[MUD-Dev] Re: atomic functions

Shawn Halpenny malachai at iname.com
Tue May 5 17:01:01 CEST 1998


On Sun, May 03, 1998 at 09:34:56AM -0700, Chris Gray wrote:
> [Jon A. Lambert:]
> 
> I'm following up to Jon, but not directly responding.
> 
> An early morning (and perhaps foggy) thought I just had is this:
> 
> Suppose you let the system handle all of the atomicity, by making all events
> completely atomic, regardless of how much they do internally. What is the
> downside? Well, one big downside could be that if the event ends up doing
> too much, it could continually be failing C&C if other things are going on.
> However, if the event is doing a lot, there are likely lots of sub-events
> within it, that can be atomic, and can complete even if the entire main
> event doesn't.
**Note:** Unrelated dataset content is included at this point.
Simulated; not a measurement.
{"film": "amorphous InGaZnO₄", "defect": "an oxygen vacancy", "method": "Plane-wave PAW DFT in VASP 6.6.1, with the potentials In_d, Ga_d_GW, Zn, O and H, at 450 eV, in a periodic amorphous cell of about 72 metal atoms, made self-consistent at the one k-point (¼, ¼, ¼). Each run begins with a rough one in PBEsol, which in a charged cell gives a BRMIX warning, as it starts from neutral atoms. Every run is a single point at a structure that r²SCAN relaxed in our DFT code, in a cell that a learned potential had quenched. A defect's structure is a minimum from a search about one site. It needn't be the lowest there, nor its charge the stable one. The cell has one defect for about 100 O, and a uniform background cancels any charge. Its O are matched to the perfect film's by the least movement, which also names any vacant site, and a distance from the defect is from the nearest of that site and its H. r²SCAN and LAK are meta-GGAs, and HSE06 is a screened hybrid. A quadrupole coupling, as NMR sees it, is C_Q = eQV_zz/h, where V_zz is the largest principal value in size of the electric field gradient at the nucleus, with the atoms at rest and no spin. η is that tensor's asymmetry, from 0 to 1, and near 1 the sign of C_Q means little. Q is 2.85783 for ²H, −25.58 for ¹⁷O, 772 for ¹¹⁵In, 107 for ⁷¹Ga and 122 for ⁶⁷Zn, in mb (Pyykkö, Mol. Phys. 116, 1328, 2018), the last good to 8%. The cores are frozen, so their polarisation is left out. The atoms described are any H, any hydroxyl's O, the nearest metal to any H on metal and, where electrons are trapped, the nearby metal or pair of metals whose spheres gain most s electrons in r²SCAN. Beside an H, those must also match the metals that hold the electrons in our DFT code. In a few per cent of traps, the second metal so chosen holds little of them. If that leaves no O or no metal, the most changed one is added, which is that within 4 Å whose 1s level the defect moves most, up or down. In, Ga and Zn count as bonded to O within 2.65, 2.35 and 2.5 Å, and to H within 2.45, 2.2 and 2.25, and H to O within 1.3.", "film's_making": "The film is modelled by 8 cubic, periodic and stoichiometric cells of 168 atoms, with no surface and no hydrogen of their own. A learned potential cooled each from a melt, at 10 K/ps from 1,900 to 700 K, at no pressure. r²SCAN relaxed the cells to zero pressure, though a cube keeps a shear stress of about 1 GPa, and aged them: it put a vacancy (neutral, and +2) or a proton at each O, or a hydride beside each metal atom, relaxed, undid that and relaxed again, and kept any form that was over 0.04 eV lower with no O–O or metal–metal bond. A wider search can still find lower ones. A sputtered or ALD film isn't made so, and its structure may differ.", "known_errors": "Against PySCF's r²SCAN with all electrons in 11 small molecules, the gradients at In, Ga and Zn were on average 10 to 12% too small with the usual potentials, and 2 to 4% with semicore ones, which free the next s and p shells. With either they were about 4% too small at O, and 3% too large at H. In four cells of amorphous InGaZnO₄, semicore potentials raised In's by 10%, Ga's by 9% and Zn's by 4%. No value here is corrected for that. In five defects' cells with the usual potentials, a cutoff of 600 eV or four k-points moved an element's in r²SCAN by under 1% on average. No larger cell was tried, and no second code has repeated a film.", "lab_check": "Against seven measured couplings of Zn, Ga and O in crystalline oxides and hydroxides, r²SCAN's median miss was 20%, which misses our bar of 15%, LAK's 20% and HSE06's 18%. r²SCAN's were 20 to 26% too small at three Ga, 43% at the one Zn, and up to 17% too large at three O. With semicore potentials, which we tried afterwards, its median miss was 18%. We found none at In or H, or in a film.", "series": "Quadrupole couplings: oxygen vacancies in amorphous InGaZnO₄", "cell": {"name": "cell 4, site 136", "atoms_with_no_defect": "In24 Ga24 Zn24 O96", "side_Å": 12.96, "film's_density_g/cm³": 5.84}, "charge": "+2", "metals_about_the_vacant_site_in_the_perfect_film": "In3Ga", "atoms_within_4_Å_of_the_defect_or_described_below,_by_their_numbers_in_this_cell,_xyz_in_Å": "the vacant site: 0.00 0.00 0.00; In 8: 1.34 -0.79 1.46; O 137: 1.75 -0.99 -0.92; O 117: 1.03 1.27 1.53; Ga 31: 0.76 2.22 -0.04; O 105: -0.67 -1.02 2.14; In 18: -2.20 0.06 1.26; O 132: -0.54 2.19 -1.28; In 17: 0.69 -1.17 -2.73; O 138: -1.84 2.19 1.13; O 165: -3.02 0.51 -0.61; O 77: -1.20 -1.79 -2.35; O 98: 2.40 2.01 -0.96; Ga 44: -2.32 2.22 -0.75; In 21: 3.52 0.20 -0.81; O 157: 2.09 -2.76 1.14; O 123: -1.51 -3.43 0.45; O 136: 1.03 0.62 -3.66; O 163: 0.85 -3.58 -1.13; Ga 42: -1.66 -3.27 -1.36; Ga 39: 2.61 -2.92 -0.72", "about_this_form": ["The film doesn't go back once this defect is undone, so its changes include a lasting rearrangement."], "nuclei": [{"nucleus": "¹⁷O of atom 137", "is": "the most changed O within 4 Å", "neighbours_(and_how_many_O_each_metal_has)": "In at 2.12 Å (4 O), Ga at 2.12 Å (6 O), In at 2.13 Å (6 O), In at 2.42 Å (6 O)", "from_the_defect_Å": 2.21, "in_the_perfect_film": "Ga at 1.90 Å (6 O), In at 2.03 Å (4 O), In at 2.09 Å (6 O)", "moved_from_there_Å": 0.86, "in_the_perfect_film_in_r²SCAN": {"C_Q_MHz": 3.48, "η": 0.16}, "C_Q_MHz": {"r²SCAN": -2.98, "LAK": -2.77, "HSE06": -3.17}, "η": {"r²SCAN": 0.3, "LAK": 0.32, "HSE06": 0.3}}, {"nucleus": "¹¹⁵In of atom 17", "is": "the most changed metal within 4 Å", "neighbours": "O at 2.02, 2.05, 2.12 and 2.22 Å; nearest metal Zn at 3.28 Å", "from_the_defect_Å": 3.05, "in_the_perfect_film": "O at 2.03, 2.03, 2.05 and 2.11 Å; nearest metal Zn at 3.22 Å", "moved_from_there_Å": 1.05, "in_the_perfect_film_in_r²SCAN": {"C_Q_MHz": 221, "η": 0.34}, "C_Q_MHz": {"r²SCAN": -242, "LAK": -238, "HSE06": -256}, "η": {"r²SCAN": 0.52, "LAK": 0.53, "HSE06": 0.53}}], "other_atoms_within_4_Å": {"columns": "the atom (and its neighbours), its distance from the defect in Å, C_Q in MHz in the perfect film in r²SCAN, the same here in r²SCAN, LAK and HSE06, and η here in r²SCAN", "rows": ["In 8 (6 O, was 5 O) 2.14 -126 -261 -258 -276 0.46", "O 117 (In2Ga, was In3Ga) 2.24 5.10 6.17 5.81 6.40 0.25", "Ga 31 (4 O, was 6 O) 2.34 13.6 -20.0 -20.1 -21.1 0.21", "O 105 (In3) 2.46 5.02 6.54 6.06 6.84 0.21", "In 18 (5 O, was 6 O) 2.54 -152 -202 -199 -216 0.28", "O 132 (Ga2Zn) 2.60 4.64 4.36 4.03 4.51 0.91", "O 138 (InGa2) 3.07 -4.30 5.07 4.83 5.21 0.79", "O 165 (InGaZn) 3.12 5.10 5.41 4.95 5.66 0.40", "O 77 (In2Ga) 3.18 5.38 4.73 4.33 4.98 0.69", "O 98 (In2GaZn) 3.27 0.80 1.34 1.29 -1.39 0.88", "Ga 44 (4 O) 3.30 24.7 24.2 24.3 25.1 0.46", "In 21 (6 O) 3.61 230 200 196 209 0.56", "O 157 (In2Ga2) 3.65 -1.23 -1.03 -1.03 1.01 0.95", "O 123 (InGa2) 3.77 4.78 5.27 4.82 5.54 0.10", "O 136 (In2Zn) 3.85 4.93 5.36 4.89 5.62 0.65", "O 163 (In2Ga) 3.85 4.18 3.98 3.72 4.20 0.32", "Ga 42 (4 O) 3.91 19.8 19.2 19.3 19.7 0.43", "Ga 39 (6 O) 3.98 -6.5 14.8 15.0 15.2 0.35"]}, "run_times": ["r²SCAN ground state, with core levels and field gradients, in VASP, 2 runs (167 to 168 atoms): 878 to 1,881 s each on 16 vCPUs (AMD EPYC, Intel Xeon).", "LAK ground state, with core levels and field gradients, in VASP (167 atoms): 869 s on 16 vCPUs (AMD EPYC).", "HSE06 ground state, with core levels and field gradients, in VASP (167 atoms): 4,222 s on 16 vCPUs (AMD EPYC)."]}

So, rather than having constructs that are required to get
> atomicity, why not have atomicity be the default, and have constructs that
> allow you to relax the atomicity? Something as simple as a 'commit'
> statement, marking the boundary between sequences required to be atomic.
> 
> So what would happen with code like this:
> 
>     nonatomic event() {
>         phase1();
>         commit;
>         phase2();
>     }
> 
> This could only be done if 'phase1' leaves everything in a consistent state.
> If 'phase1' has been completed successfully, the internal progress status of
> the event is updated (from 0 to 1, say). Then, if 'phase2' fails to C&C, and
> the event is retried, it will restart from 'phase2'.
> 
> Hmm. I guess one could argue that anything like this is really just syntactic
> sugar, since you could rewrite it as:
> 
>     phase2event() {
>          phase2();
>     }
> 
>     event() {
>         phase1();
>         schedule event phase2event;
>     }
> 
> Would this even be worth considering?

Yep.  This is related to the sub-thread from a while back about ensuring
event output gets to the users in correct order, event-sequencing, and
all that.  It's how I'm planning to handle it.
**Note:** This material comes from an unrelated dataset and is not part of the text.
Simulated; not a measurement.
{"formula": "KCrGeSe3", "space_group": "P2_1/m", "property": "refractive index and optical absorption", "method": {"name": "r²SCAN+rVV10 by independent particles, moved to HSE06's gap, without excitons, local fields, phonons or spin–orbit coupling", "program": "dft", "known_error": "We have no test on magnets, and in our tests on 54 other crystals with direct gaps over 1.2 eV, it missed the refractive index measured below the gap by 3% on average."}, "notes": ["In a magnet one shift for all transitions is crude, and those within an ion's own shell, which colour many such crystals, are missing.", "HSE06 can open a false gap in a magnetic chalcogenide, pnictide or intermetallic compound of V, Cr, Fe, Co or Ni that is really a metal, or make a real gap far too wide: in one of our tests three times the measured one.", "The onsets share the error of HSE06's gap. In our tests on 44 magnetic insulators of 3d metals, HSE06 missed the measured gap, mostly an edge of absorption, by 0.7 eV on average, and was usually too wide.", "Coordinates of k are in the reciprocal axes of the conventional cell.", "The remaining notes are on the crystal's structure and ground state.", "Without a U, the gap in r²SCAN+rVV10 of a compound with moments on an open d shell can be several times too narrow.", "r²SCAN+rVV10 can choose the wrong magnetic order, or give one to a crystal that really has none."], "caution": "The crystal's structure or ground state is in some doubt; see the notes after the results.", "values": {"refractive_index_at_long_wavelengths": 3.01, "electronic_permittivity": 9.06, "refractive_index_at_589_nm": 3.6, "refractive_index_at_589_nm_by_polarisation": {"at 17° from c": 2.9, "at 37° from a": 3.3, "along b": 4.43}, "birefringence_at_long_wavelengths": 0.828, "birefringence_at_589_nm": 1.538, "abbe_number": null, "onset_of_direct_absorption_at_1_per_μm_eV": 1.35, "onset_above_band_gap_eV": 0.3, "onset_of_direct_absorption_at_10_per_μm_eV": 1.88, "direct_absorption_at_589_nm_per_μm": 9.0, "efficiency_of_an_ideal_solar_cell_0.5_μm_thick_by_direct_absorption_percent": 23.9}, "structure": {"cell": {"a": 8.277, "b": 3.777, "c": 10.232, "beta": 110.53}, "sites": [["K", "2e", 0.2185, 0.25, 0.2608], ["Cr", "2e", 0.6294, 0.25, 0.1543], ["Ge", "2e", 0.1291, 0.25, 0.5541], ["Se", "2e", 0.1411, 0.25, 0.7951], ["Se", "2e", 0.5905, 0.25, 0.9008], ["Se", "2e", 0.6509, 0.25, 0.4155]], "relaxed_in": "r²SCAN+rVV10", "starting_structure": "a calculated one from the Open Quantum Materials Database"}, "ground_state": {"method": "r²SCAN+rVV10", "program": "dft", "energy_above_hull_meV_per_atom": 16, "magnetic_order": "ferromagnetic", "kind_of_order_is_decided_in_this_method": false}, "notes_on_the_results": {"notes": ["Every transition is moved up by 0.39 eV, which makes the least direct gap 1.35 eV, as in HSE06. The band gap in HSE06 is 1.05 eV, and without phonons nothing is absorbed between the two.", "The transition across r²SCAN+rVV10's least direct gap, at a point near k = (0, 0.04, 0.5), is weak: its Kane energy 2|p|²/m is 0.02 eV, as a mean over polarisations. The first transition at that point whose mean Kane energy is 1 eV or more lies 0.67 eV higher.", "Some polarisation reaches 1 per μm at 1.35 eV, and at 1.44 eV all of them do, a spread of 0.09 eV. The first polarisation lies along b and the last at 14° from c, 90° apart.", "Up to 8 eV, the mean ε₂, smoothed by 0.1 eV, has peaks of 8.5 at 2.4 eV and 9.6 at 4.7 eV.", "Light of 589 nm lies above the direct gap, so the index there is the real part of a complex one, which we haven't tested and which can change fast with the wavelength. The mean index doesn't rise from 656 nm to 486, where it is 3.42 and 3.17, so it has no Abbe number.", "Sunlight (AM1.5G) offers 45.5 mA/cm² above the band gap of 1.05 eV, of which a film 500 nm thick on a mirror, with no reflection at its front, absorbs 34.4 by direct transitions. With only the radiative loss of a perfect absorber with that gap, a film's efficiency would be 23.9%.", "The remaining notes are on the crystal's structure and ground state.", "The magnetic order is undecided, since the lowest states are too close to rank with confidence.", "The gap depends on the order: in r²SCAN+rVV10 and on the same k-points, another state, with opposed spins and no net moment, has a gap that is 0.07 eV wider."]}, "run_times": {"this_property": ["HSE06 single point with band energies (12 atoms, 30 k-points, bands at 10 k-points, spin-polarised): 2.3 min on 16 vCPUs (Intel Xeon).", "PBEsol+U single point (12 atoms, 12 k-points, spin-polarised): 11 s on 4 vCPUs (Intel Xeon).", "HSE06 single point (12 atoms, 30 k-points, spin-polarised): 58 s on 16 vCPUs (Intel Xeon).", "r²SCAN+rVV10 single point with independent-particle optics (12 atoms, 144 k-points, 72-point k-mesh for the optics, 153 bands, k·p interpolation between the k-points, spin-polarised): 53 s on 16 vCPUs (Intel Xeon).", "r²SCAN+rVV10 single point with independent-particle optics (12 atoms, 144 k-points, 1 k-point for the optics, 29 empty bands, spin-polarised): 50 s on 16 vCPUs (Intel Xeon).", "Together these used 81 vCPU-minutes."]}}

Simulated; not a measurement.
{"formula": "Cs3CrO4", "space_group": "C2", "property": "relaxed structure and formation energy", "method": {"name": "r²SCAN+U (U = 1 eV on Cr)", "program": "dft", "known_error": "On oxides and halides with a U in our tests, it missed measured formation enthalpies by 0.03 eV per atom and volumes by 1% on average. Its competing phases and elements may have used any of our builds. Put on one zero, their energies agreed within 0.13 meV per atom in nine of ten, but about one magnetic run in fifty ended in another state."}, "notes": ["A learned potential took the relaxation's first steps, and DFT finished it. No distortion of lower symmetry was looked for, except any that an order of spins or orbitals brings, so the crystal may be unstable against one.", "The hull is built from a list of measured and predicted phases of these elements, in the same method. Most of those were relaxed by a learned potential and then loosely by DFT, which in a few left the potential's cell as it was.", "The energies of the metals with a U, and of O₂, F₂ and Cl₂, each have a shift that is fitted to measured formation enthalpies.", "A label such as Cs1 counts that element's sites, in the structure's order.", "The formation energy is relative to bcc Cs, Cr's fitted energy and O₂'s fitted energy.", "r²SCAN+U can choose the wrong magnetic order, or give one to a crystal that really has none.", "With a U, an order of the d orbitals can distort a crystal far more than it really does."], "caution": "Some of these results are doubtful; see the notes after them.", "structure": {"cell": {"a": 10.853, "b": 6.745, "c": 6.333, "beta": 125.19}, "sites": [["Cs", "2a", 0, 0, 0], ["Cs", "4c", 0.239, 0.4921, 0.244], ["Cr", "2b", 0, 0.5378, 0.5], ["O", "4c", 0.0036, 0.6841, 0.7234], ["O", "4c", 0.1607, 0.4003, 0.6439]], "relaxed_in": "r²SCAN+U (U = 1 eV on Cr)", "before_relaxation": {"source": "a calculated one from the Alexandria database", "space_group": "Imm2", "cell": {"a": 6.446, "b": 9.064, "c": 6.838}, "sites": [["Cs", "2a", 0, 0, 0], ["Cs", "4d", 0, 0.2369, 0.4976], ["Cr", "2b", 0, 0.5, 0.9562], ["O", "4c", 0.2782, 0, 0.3116], ["O", "4d", 0, 0.3382, 0.0913]]}}, "values": {"formation_energy_eV_per_atom": -1.948, "energy_above_hull_meV_per_atom": 33, "band_gap_eV": 0.62, "gap_is_direct": false, "least_direct_gap_eV": 0.67, "density_g_per_cm3": 4.51, "volume_Å3_per_atom": 23.68, "magnetic_order": "ferromagnetic", "kind_of_order_is_decided_in_this_method": false, "net_moment_μB_per_formula_unit": 1.0, "dimensions_of_bonding": 3, "is_polar": true, "nearest_neighbours_Å": {"Cr–O": 1.7, "Cs–O": 2.77}, "neighbours": {"Cs1": "4 O (2 at 2.77 and 2 at 3.09 Å) [CsO₄, all to one side, with angles of 79, 80, 81 and 155°]", "Cs2": "7 O at 2.89 to 3.44 Å [1 more O at 4.09 Å]", "Cr": "4 O (2 at 1.70 and 2 at 1.71 Å) [CrO₄ tetrahedron, angles 107 to 114°]", "O1": "1 Cr at 1.71 Å and 5 Cs at 2.77 to 3.43 Å", "O2": "1 Cr at 1.70 Å and 4 Cs at 2.89 to 3.44 Å"}, "shortest_distances_of_other_pairs_Å": {"Cs–Cr": 3.78, "Cs–Cs": 3.91}, "lowest_mixture_of_other_formulas": [{"formula": "Cs4CrO4", "space_group": "P-1", "share_of_atoms": 0.562, "formation_energy_eV_per_atom": -1.8, "structure_is_by_analogy": true}, {"formula": "Cs2CrO4", "space_group": "Pnma", "share_of_atoms": 0.438, "formation_energy_eV_per_atom": -2.105, "structure_is_from": "the Materials Project"}], "energy_above_that_mixture_meV_per_atom": -15}, "measured": ["Measured on Cs3CrO4 (phase not stated): formation enthalpy -1543.1 kJ/mol.", "Measured on Cs3CrO4 (phase not stated): formation enthalpy -1543.1 kJ/mol, or -1.9992 eV/atom."], "notes_on_the_results": {"notes": ["The lowest orders that were compared lie within 1 meV per magnetic atom of each other, so in this method the crystal would order only below about 10 K, if at all, unless other pairs of spins couple more strongly.", "The crystal's relaxation began in space group Imm2 with 8 atoms in the primitive cell, and didn't keep that symmetry.", "The crystal lies 33 meV per atom above another structure of this formula, one built by analogy with a form of Cs₃VO₄, in space group Pnma. That structure has a formation energy of −1.981 eV per atom and 22.5 Å³ per atom, and is listed with 32 atoms in its primitive cell. On its own mesh of k-points, that structure's gap is 0.6 eV in r²SCAN+U (a full calculation may find another magnetic order, and a gap that differs by about 1 eV).", "The magnetic order is undecided, since the lowest states are too close to rank with confidence.", "The gap depends on the order: in r²SCAN+U and on the same k-points, another state, with opposed spins and no net moment, has a gap that is 0.09 eV wider.", "Occupations of the d shells' natural orbitals, out of 1 for each spin, with U = 1 eV on Cr: Cr, majority 0.96, 0.43 × 2, 0.42, 0.38 and minority 0.39, 0.38, 0.36, 0.34, 0.27.", "The electrons with a U may settle in several states, and this is the lowest that a search found in this cell. The orbitals with a U have less symmetry than the starting structure, and the atoms were free to follow.", "The band gap is indirect, from the zone-boundary point k = (1, 0, −0.5) to the zone-boundary point k = (0.5, 0.5, −0.5). Both edges of the gap belong to the majority spin. The least direct gap within one spin lies at the zone-boundary point k = (1, 0, −0.5). Here k is in the reciprocal axes of the conventional cell.", "In our tests on oxides of tetravalent or pentavalent Cr, so narrow a gap in r²SCAN with a U was typically a quarter of HSE06's. So it may be several times too narrow, though the only one that we could set against measurement was too wide."]}, "run_times": {"relaxation_and_ground_state": ["The learned potential PET-OMat, first guess at the structure, which DFT may not use (8 atoms): 12 s on 4 vCPUs (Intel Xeon).", "r²SCAN+U single point, 15 runs: from 7 s (8 atoms, 3×3×3 k-mesh, spin-polarised, light settings) to 63 s (8 atoms, 6×6×6 k-mesh, spin-polarised) on 4 vCPUs, summing to 5.6 min.", "r²SCAN+U search for the lowest filling of the orbitals, 3 runs (8 atoms, 16 k-points, spin-polarised, light settings): 8 to 77 s each on 4 vCPUs, summing to 1.8 min.", "r²SCAN+U relaxation, 5 runs (8 atoms, spin-polarised): from 20 s (105 k-points, 3 steps) to 73 s (6×6×6 k-mesh, 2 steps) on 4 vCPUs, summing to 4.4 min.", "r²SCAN+U relaxation (16 atoms, 108 k-points, spin-polarised, 2 steps): 6 s on one H100 GPU.", "r²SCAN+U single point with band energies, 2 runs (8 atoms, 6×6×6 k-mesh, spin-polarised): 55 s (bands at 41 k-points) and 57 s (bands at 187 k-points) on 4 vCPUs (Intel Xeon 6975P-C).", "Together these used 55 vCPU-minutes and 6 s of an H100."]}}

The idea was to take an event that touches a lot of objects (say, a
message written to every player), break it up into smaller events that
touch fewer objects and process those events in some order, to prevent
this large event from repeatedly failing to C&C (and eventually forcing
the server to single-thread until it completed).  Felix' atomic
functions would seem to handle this, but I think the function author
would have to explicitly mark the atomic sections properly.
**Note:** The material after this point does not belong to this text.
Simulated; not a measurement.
{"fragment": "CH3CCH2", "formula": "C3H5", "face": "NiSi₂(111)", "about": "Part of a network of reactions for the thermal atomic layer deposition of NiSi2 on itself. The slab was cut from the crystal at rev-vdW-DF2's lattice (a = 5.437 Å), and is 10.9 Å thick, with its lowest 50% of atoms held and Si outermost. In rev-vdW-DF2 it had the lowest surface energy of 18 endings of 9 low-index faces that aren't polar, each in its smallest cell, at chemical potentials midway between those of the film's equilibria with its two neighbouring solids. In rev-vdW-DF2's tests of this slab with Cl, CO and an adatom, a finer k-mesh than the energies' moved an energy of adsorption by up to 0.02 eV (2.5%), a wider cell (where the site was the same) by 0.009 eV (1.1%), and more held layers by 0.01 eV (1.2%), where the percentages are of those energies' mean size.", "method": "Plane-wave PAW DFT. rev-vdW-DF2 made the structures and vibrations, from starts that learned potentials proposed, and r²SCAN+rVV10, optB88-vdW and RPBE are single points on those structures. optB88-vdW is close kin to rev-vdW-DF2, so their agreement shows little, and RPBE has no dispersion, so it binds large fragments too weakly. A star marks what is adsorbed. Each fragment is alone in its cell on a clean face, where a film that grows is crowded and rough. Energies are electronic, with no zero-point energy unless they say so. The slab is Ni36Si72, with its lowest 54 atoms held, in a cell of 1.15 nm² by 27.5 Å, with a dipole correction. Its k-mesh is 2×2 shifted for structures and 3×3 shifted for energies, which are extrapolated from a Gaussian smearing of 0.2 eV. Each energy had a search for lower electronic states. rev-vdW-DF2's also tested for a magnet, and the other methods have spin only where it found one. Free molecules and solids were relaxed in rev-vdW-DF2 too, in cells and meshes of their own, and each method has one cutoff for them and the slab. Atoms count as bonded within 1.22 times the sum of their covalent radii plus 0.1 Å, and hollows of different stacking aren't told apart.", "search": "The learned potential PET-MAD relaxed 112 starts, which were made by docking it at random sites. It then tried 64 changes to the lowest. Another learned potential relaxed 144 more starts. DFT relaxed 3 of the proposed structures.", "known_errors": ["Against 9 binding energies of H, O and small molecules on Ru, Rh and Ir, derived from measurements, the mean absolute error was 0.33 eV (29% of the mean size) in rev-vdW-DF2, 0.49 (43%) in r²SCAN+rVV10, 0.33 (29%) in optB88-vdW and 0.29 (25%) in RPBE. In rev-vdW-DF2, all of them were too strong. RPBE's error is mostly that of NH₃ and two alkanes, which it binds too weakly or not at all. In rev-vdW-DF2, 7 differences between them of over 0.2 eV (0.61 on average) were 25% off, and 100% had the right sign. So rev-vdW-DF2 missed our pass mark (0.2 eV and 25%, with differences under 50% off and 85% right in sign). Trends between faces are barely tested. No measured case had a halogen, a precursor or a large ligand, or was on Mo or a compound.", "A random 75 early fragments were searched again, about three times as hard and from another seed. In rev-vdW-DF2 that found a state over 0.1 eV lower (3% of a mean formation energy) in 6 of them, by at most 0.8 eV. The larger ones among them had had about 50 to 65 starts on PET-MAD, where later ones have 112."], "first_starts_that_became_something_else_on_PET-MAD": {"CH3CCH* + H*": 1}, "formation_energy_eV": {"reaction": "3 CH4(g) → CH3CCH2* + 3.5 H2(g)", "rev-vdW-DF2": 2.38, "r²SCAN+rVV10": 2.62, "optB88-vdW": 2.29, "RPBE": 3.2, "range": "0.91 eV, 35% of their mean size (0.33 eV without RPBE)", "signs": "agree"}, "in_rev-vdW-DF2": {"bonded": "C to 1 Si", "bonds_to_the_slab_Å": {"C4–Si(s)": [1.9]}, "own_bonds_Å": {"C1–H2": 1.1, "C1–H3": 1.09, "C1–C4": 1.34, "C4–C5": 1.5, "C5–H6": 1.1, "C5–H7": 1.1, "C5–H8": 1.1}, "bader_charge_e": -0.65, "bader_charges_e": {"C1": -0.06, "H2": 0.02, "H3": 0.03, "C4": -0.68, "C5": 0.02, "H6": 0.01, "H7": 0.01, "H8": 0.01}, "work_function_eV": {"clean": 4.74, "with_it": 4.48}, "largest_move_of_a_slab_atom_Å": 0.07, "wavenumbers_cm-1": "60 74 97 161 254 285 385 518 651 912 916 976 1019 1165 1347 1381 1412 1428 1578 2906 2951 2997 3010 3098", "poses_and_their_eV_above_it_on_the_structures_mesh": [["C to 1 Si", 0.0], ["C to 1 Si; C to 1 Ni and 1 Si", 0.25]], "structure_Å": "C1 0.00 0.00 2.66; H2 -0.01 0.00 3.76; H3 0.85 0.49 2.18; C4 -0.99 -0.58 1.97; C5 -2.15 -1.26 2.65; H6 -2.04 -1.20 3.75; H7 -3.11 -0.79 2.37; H8 -2.22 -2.32 2.37; Si(s) -0.95 -0.56 0.07"}, "run_times": ["a search for a fragment's poses with the learned potential PET-MAD (116 atoms): 689 s on 16 vCPUs (AMD EPYC).", "relaxations with a learned potential, and not DFT (116 atoms): 26 s on one shared H100.", "rev-vdW-DF2 relaxation of a slab, 4 runs (108 to 116 atoms): 33 to 261 s each on 16 vCPUs (AMD EPYC, Intel Xeon).", "rev-vdW-DF2 single point on a slab, with a search for lower electronic states, 3 runs (108 to 116 atoms): 26 to 453 s each on 16 vCPUs (AMD EPYC).", "r²SCAN+rVV10 single point on a slab, with a search for lower electronic states, 2 runs (108 to 116 atoms): 128 to 521 s each on 16 vCPUs (AMD EPYC, Intel Xeon).", "optB88-vdW single point on a slab, with a search for lower electronic states, 2 runs (108 to 116 atoms): 47 to 59 s each on 16 vCPUs (AMD EPYC).", "RPBE single point on a slab, with a search for lower electronic states, 2 runs (108 to 116 atoms): 45 to 48 s each on 16 vCPUs (AMD EPYC).", "rev-vdW-DF2 force constants of an adsorbate by finite differences in the DFT code, 2 runs (116 atoms): 331 to 509 s each on 16 vCPUs (AMD EPYC)."]}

I want a method to do this without having to write the code in a special way,
though:  I don't want the scriptor to have to think about breaking his "add
10 to the max_damage of every adamantine sword whose name begins with the
letter 'Q'" event into a chain of events (one per sword, by the time all is
said and done), just to make sure that an update of that breadth will
commit in timely fashion.  Roughly, I want the scriptor to be able to
write something like:

function foo()
{
	foreach obj (obj_in_world.type == "admantine sword")
	{
		... some stuff ...

		obj.max_damage += 10;

		... more stuff ...
	}
}

and not have the server handle foo() single-threadedly.

Is breaking that loop into an event chain as simple as scheduling an event to
execute the guts of the loop on each iteration?  I think you'd still end up
with a lot of failed C&C's as those new events ripened, since the
foo() event hasn't completed looping yet.

Would the effect be less drastic if the attributes were stored as distinct
objects in the DB, rather than considering mud objects as the base storage
unit?  That way, the only time C&C would fail is if some other event had
touched the exact same attribute, as opposed to just touching the object.
(I'm particularly hoping someone (like JCL!) will have tried something like
that and can feedback here).

--
Shawn Halpenny

I know that you believe you understand what you think I said, but,
I am not sure you realize that what you heard is not what I meant.  

--
MUD-Dev: Advancing an unrealised future.